On a coordinate axis system draw a quadrilateral (4-sided figure) which is not a special four-sided figure (for example, it’s not a parallelogram). Identify the exact coordinates of the corners of this 4-sided figure.

Now, determine the exact coordinates of the midpoints of each side of your four-sided figure.

Connect the midpoints in order so that you get another four-sided figure. What type of figure does this appear to be? Prove your assertion.

List step-by-step instructions for how to transform shape A into its image A’.

On the axes below, draw the reflection of triangle B over the line $y = x$ .
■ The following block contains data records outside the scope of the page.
{"compound": "cubic cobalt ferrite", "space_group": "Fd3̄m", "system": "-3% biaxial strain parallel to (001)", "method": "PBE+U", "net spin moment [Bohr magnetons per atom]": 1.9, "experimental value": "unstrained CoFe2O4 (inverse spinel, Fd-3m): saturation moment per atom 0.529 μB (extrapolated to 0 K)"}
{"compound": "hexagonal cobalt germanide (Co₇Ge₄)", "space_group": "P6̄m2", "system": "(0001) plane strained biaxially by +1.5%, remaining dimensions unchanged", "method": "LDA", "net spin moment [Bohr magnetons per atom]": 0.2}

Computed values

When HfBr4 on hydroxylated α-cristobalite SiO2(101) with 4.9 Q3 silanols per nm² (not dissociated, surface concentration 0.61E14 cm-2) is calculated with ωB97M-V//r2SCAN+rVV10 (remark: the same calculation in r2SCAN+rVV10 missed its lab check), the binding energy to the surface (negative if bound) is -1.20 eV.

First-principles data

Calculations on the reaction Mo(cht)(CO)3 → Mo(cht)(CO)2* + CO (Mo(cht)(CO)3 = tricarbonyl(cycloheptatriene)molybdenum) at a full inhibitor layer of (dimethylamino)trimethylsilane (bound by SiMe3(NMe2) + H* → SiC3H9* + C2H7N; 2.8 per nm²) on OH-terminated amorphous SiO$_2$ (4.1 OH nm⁻²) (1.45 nm² surface unit cell) with rev-vdW-DF2//r2SCAN+rVV10 (remark: not checked against measurements; a spectator ligand has slipped on or left its metal; from a constrained structure, not a true saddle; one patch of a glass that a learned potential made; the slab has a lower form) yield an apparent barrier (transition state vs. separated reactants) of 2.76 eV, an E$_{TS}$ − E$_{IS}$, with the adsorbed state as initial state (IS) of 3.29 eV and a transition-state energy difference between the inhibited and uninhibited surfaces (inhibited − uninhibited, each at its best site) of 1.93 eV.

The reflection of the point $\left( { - 2,4} \right)$ over the line $y = x$ has coordinates $\left( {4, - 2} \right)$ . Check and make sure that this is correct. Now, what is the special relationship between the line that connects $\left( { - 2,4} \right)$ to $\left( {4, - 2} \right)$ and the line $y = x$ ? Prove this special relationship.

The point $(-3,5)$ is rotated $90^{\circ}$ counterclockwise around $(-6,1)$. What are the coordinates of the resulting point? What are the coordinates of the resulting point if $(a,b)$ is rotated $90^{\circ}$ counterclockwise around $(-6,1)$?
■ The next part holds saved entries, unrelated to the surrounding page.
DFT results

Calculations on MnPd3Pt4 [C2/m] with DFT (r2SCAN) yield a density of states at the Fermi level with spin-orbit coupling of 1.29 per eV per atom.
With r2SCAN+rVV10 shifted to the HSE06 gap, we obtain for K3YPu2S6 [C2/m] a refractive index n for 589 nm light polarised normal to (001) of 2.07, a real part of the refractive index for E ∥ a at 589 nm of 2.29 and a refractive index along the b axis at 589 nm of 2.32.
Calculations on LiRu2Ga3 [Cmmm] with DFT (r2SCAN) yield a Ru 4d PDOS at EF (states/eV/Ru atom) of 0.59, a Ga 4s PDOS at EF (states/eV/Ga atom) of 0.017 and a Ga 4p PDOS at EF (states/eV/Ga atom) of 0.19.
With r2SCAN+U, we obtain for Eu2FeSbO6 [C2/m] a ρλ product along the least favorable axis of 101 ×10⁻¹⁶ Ω m² and a degree of transport spin polarisation of 100 %.
With DFT (r2SCAN), we obtain for Ba3SrBi2O9 [P-3m1] a mh (∥ ab) of 2.4 m0 and a hole effective mass along the c axis of 3.0 m0.
With DFT (r2SCAN), we obtain for Bi2MgRuO6 [P21/c] a bulk elastic modulus of 112 GPa.
With r2SCAN shifted to the HSE06 gap, we obtain for Li4Ge9O20 [C2] a real part of the refractive index at 589 nm with the electric field 37° off the a axis of 1.75, a refractive index along the b axis at 589 nm of 1.76 and a refractive index n for 589 nm light polarised at 38° to the c axis of 1.79.
Calculations on S [Fddd] with r2SCAN+rVV10 yield a mass per unit volume of 1.64 g/cc. Experimentally, S (monoclinic β, P21/c) has a density of 2 g/cm³.
With DFT (r2SCAN), we obtain for ScAg2Zn10 [Fmmm] an unscreened Drude plasma energy of 5.82 eV, a lowest bare plasma energy over all polarisations of 5.50 eV, a lowest plasmon excitation energy of 11.19 eV, a plasmonic figure of merit −ε′/ε″ at 633 nm of 0.36, a solar absorptance αs (opaque) of 30 % and a visible light transmittance of a 10 nm film of 21 %.
Calculations on K3AcBi2S6 [C2/m] with r2SCAN+rVV10 shifted to the HSE06 gap yield a refractive index n for 589 nm light polarised normal to (001) of 2.54, a refractive index along the b axis at 589 nm of 2.77 and a real part of the refractive index for E ∥ a at 589 nm of 2.78.
With DFT (r2SCAN), we obtain for Fe3Rh4Ga [P4/mmm] a Rh local moment of 0.85 Bohr magnetons and a Ga local moment of -0.03 Bohr magnetons.
With DFT (r2SCAN), we obtain for In2Sn [Fm-3m] a wavelength of the dip in R(λ) of 570 nm and a reflectivity at the dip of 60 %.
Calculations on RbAcSnS4 [P21/m] with r2SCAN+rVV10 (remark: elastically unstable) yield a C44 of 7.1 GPa, a C55 of 13.8 GPa, a C66 of -8.8 GPa, a C15 of -9.2 GPa, a C25 of 0.2 GPa and a C35 of 0.1 GPa.
Calculations on Fr2SeCl4 [I4/mmm] with hybrid DFT (HSE06) yield a calculated energy gap of 3.47 eV.
With DFT (r2SCAN), we obtain for Nb5Fe4Si4 [I4/m] a shear modulus of 98.8 GPa, an elastic modulus (E) of 253 GPa, a Poisson's ratio σ of 0.28, a mass per unit volume of 7.10 g/cc, a bulk modulus B of 192 GPa and an A^U of 0.22.
Calculations on Ca2La2CuTi3O12 [P4/mmm] with DFT (r2SCAN) yield a me* in the ab plane of 0.43 m0.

The midpoint of line segment AB is $\left( {4,6} \right)$. If point $A$ has coordinates $\left( {8,0} \right)$ , then what are the coordinates of point $B$? Prove that your answer is correct. Note: your proof must show that $A$, $B$, and the given midpoint are on the same line and that the midpoint is the “middle” point of line segment $AB$.
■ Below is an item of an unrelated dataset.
Computed values

Al3PAs2 (space group P3m1) / B1WC / calculated Eg^dir 2.664 eV
Sr2TiO4 (space group Pbam) / evGW0@r2SCAN / calculated Eg^dir 5.014 eV
GeC (space group P6̄m2) / DFT-PBEsol / calculated Eg^dir 1.335 eV
chalcopyrite AgFeSe2 (space group I-42d) / HISS / calculated Eg^dir 2.206 eV / maximum local spin moment 3.884 Bohr magnetons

The line segment $XY$ has endpoints $X\left( {4,11} \right)$ and $Y\left( {-3,-3} \right)$. Line $p$ is the perpendicular bisector of line segment $XY$ — that is, it is the line that is perpendicular to line segment $XY$ and bisects the line segment into two equal halves.

What point of line segment $XY$ should line $p$ go through? What are its coordinates?

What should be the slope of line $p$?

Determine the coordinates of a point on line $p$ other than that point which is already on line segment $XY$.

Calculate the distance from the point you found in Part c to point $X$. Now calculate the distance from the point you found in Part c to point $Y$. Notice anything? Hmmm…

List step-by-step instructions for how to transform shape A into its image A’.

Look back at part a of the previous problem. Come up with a set of instructions for transforming shape A’ into shape A.

Determine the coordinates of the point $P\left( {2, - 3} \right)$ after it is dilated by a factor of 2.5 around the center $\left( { - 1,1} \right)$.

$\left( { - 4,6} \right)$ is the reflection of $\left( {2,0} \right)$ over a straight line. Find an equation for that line.

Let $\left( {2,3} \right)$ be the center point for a ${180^ \circ }$ counter-clockwise rotation transformation. Determine the coordinates of each of the following points under this transformation.

$\left( {4,6} \right)$

$\left( { - 1,8} \right)$

$\left( {5, - 2} \right)$

$\left( {a,b} \right)$

Shape A in Problem 49 Part a is not a right triangle. Show why it is not. What transformation, if any, might turn it into a right triangle?

Shown below is a quadrilateral (a four- sided polygon) that is a parallelogram. Recall that a parallelogram has two pairs of parallel sides.

Show that the figure is indeed a parallelogram.

There is a point around which you can rotate this figure ${180^ \circ }$ counter-clockwise so that the result lands in exactly the same place. What is this point?

Imagine trying to transform the figure so that the result lands on itself, but you can’t use a rotation. Is this possible? If so, how? The transformation does not have to occur in one step and it can’t be trivial — e.g., translate it 2 right then 2 left.

A dilation centered at $(-3, 5)$ takes the point $(1, 3)$ to $(9, y)$. Find $y$ AND the factor of dilation.

A dilation of factor F, centered at point $(x, y)$, takes $(-2, 3)$ to $(-6, -5)$.

Find values of $F$, $x$, and $y$ that make the statement true.

Give a detailed procedure of how you could find an infinite number of different answers to part a.

If the point $(x, y)$ is dilated by a factor of $n$ around the point $(h, k)$, what are its new coordinates? Can you explain WHY the different parts of this formula make sense? Dilate $(5, -2)$ by a factor of 3 around $(-1, 4)$ two ways: 1) by drawing it on graph paper, and 2) by using the formula. Do they give the same answer?